Advanced Imaging Solutions for Shrinking the k1 Gap, by Dr. Stephen Renwick, principal engineer, Nikon Precision

There’s still room in 193i for improvement, according to Steve Renwick of Nikon, and ArF will be stretched to cover the needs of upcoming nodes. The reduction in k1 is the best place to start, and Dr. Renwick illustrated the Nikon approach of having a “scanner file” that contains information specific to the scanner model being integrated into the mask design steps, thus using the best features of the tool model to increase CD uniformity and accuracy. The next step is to have such a file per individual scanner machine, thus taking the level of specificity up to the machine and allowing for optimization per scanner. This source and mask optimization can be combined with additional tuning using infrared sources to create mask that will allow for 193i to support nodes for the foreseeable near term, according to Renwick. After that, it will be EUV, and starting the industry-wide learning and optimization curve all over again.

Double Patterning, by Matt Colburn, manager, Advanced Lithography IBM

Mr. Colburn explained in detail the use of double-patterning to create features smaller than the wavelength of the light source. The development of this approach has given us the double-exposure, double-etch approach and the double-exposure, single-etch approach, each with strengths and weaknesses. The “Pitch-Split Double Exposure” approach, where multiple exposures are combined, offers much promise but requires extremely tight overlay control; this is a reasonable approach for the short term. Colburn also noted that the drop in defectivity for these double-patterning and double-resist systems must exceed the drop for single-patterning systems, because the extra process steps are already a process throughput inhibitor.

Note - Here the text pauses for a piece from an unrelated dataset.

compound	space group	experimental value	theory	result
monoclinic Y₂O₃	C2/m, #12	bulk modulus = 159 GPa (powder, pressure-volume equation of state)	r²SCAN	band-gap shift per unit pressure 13.6 meV/GPa; theoretical change in band gap per unit volumetric strain -2.06 eV; theoretical a_V (lowest direct gap) -2.07 eV; B 152 GPa
BaBeSiO₄	Cm, #8	-	r²SCAN	band-gap shift per unit pressure 59.2 meV/GPa; theoretical change in band gap per unit volumetric strain -5.47 eV; theoretical a_V (lowest direct gap) -5.29 eV; B 92.4 GPa
AgGaS2	Pmn21	AgGaS2 (I-42d): bulk modulus = 60 GPa (isothermal, static compression)	r²SCAN	band-gap shift per unit pressure 57.9 meV/GPa; theoretical change in band gap per unit volumetric strain -3.34 eV; theoretical a_V (lowest direct gap) -3.35 eV; B 57.8 GPa
In₄Br₇	R3̄m, #166	-	r2SCAN+rVV10	band-gap shift per unit pressure -124 meV/GPa; theoretical change in band gap per unit volumetric strain 1.79 eV; B 14.5 GPa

Metrology Challenges, by Venkat Nagaswami, director, Patterning Technology, KLA-Tencor

Measuring the patterns created by double-patterning systems, and checking the uniformity of those patterns, is going to be difficult. The innovative process technology and new generation lithography techniques described offer considerable metrology challenges for the industry.

Double-patterning lithography creates CD uniformity and overlay issues, and not just in two dimensions. Wafer flatness and warping become even more critical with such small feature sizes. But, according to Ragaswami, required CD and overlay budgets can be achieved with carefully controlled parameters; among these are wafer flatness and wafer shape, mask pattern placement error, in-die metrology, and high-order overlay sampling. Solutions do exist today, but they are not inexpensive.

EUV Lithography: Ready for Manufacturing? By Bruno La Fontaine, fellow, Lithography, GLOBALFOUNDRIES

Is EUV ready for HVM? Dr. La Fontaine answered that question simply – No.

After going through an in-depth examination of the major issues around EUV, Dr. La Fontaine offered the conclusion that EUV lithography is a strong candidate for high-volume CMOS manufacturing. In pilot line and lab environments, the capabilities of EUV lithography have been well-established. The basic integration of EUV into a semiconductor manufacturing fabrication flow has been established. And fortunately, the initial cost targets for throughput, scanner price and mask price are within reach. However, “Timing is everything,” and the industry needs pilot line tools ready before 2012 to begin the learning and optimization necessary for HVM. In conclusion, said Dr. La Fontaine, the earliest possible insertion for high-volume production ramp is around the 2013 to 2014 timeframe – just slightly later than the industry expects it today.

EUV Readiness: An Infrastructure-Based Perspective, by Bryan Rice, director, Lithography, SEMATECH / Intel

After extensive industry analysis, the inescapable conclusion is that EUV’s key infrastructure gaps are in the area of mask metrology. Dr. Bryan Rice of Intel, on loan to SEMATECH, explained SEMATECH’s EUV mask infrastructure strategy. The plan is to commit most of SEMATECH’s lithography budget to mask infrastructure over the next four years, to obtain support from various partners (public and private) to continue research and development, and to coordinate the industry’s efforts to meet the critical needs for both EUV pilot line readiness (bridge tools) in 2011 and production (commercial tools) in 2013.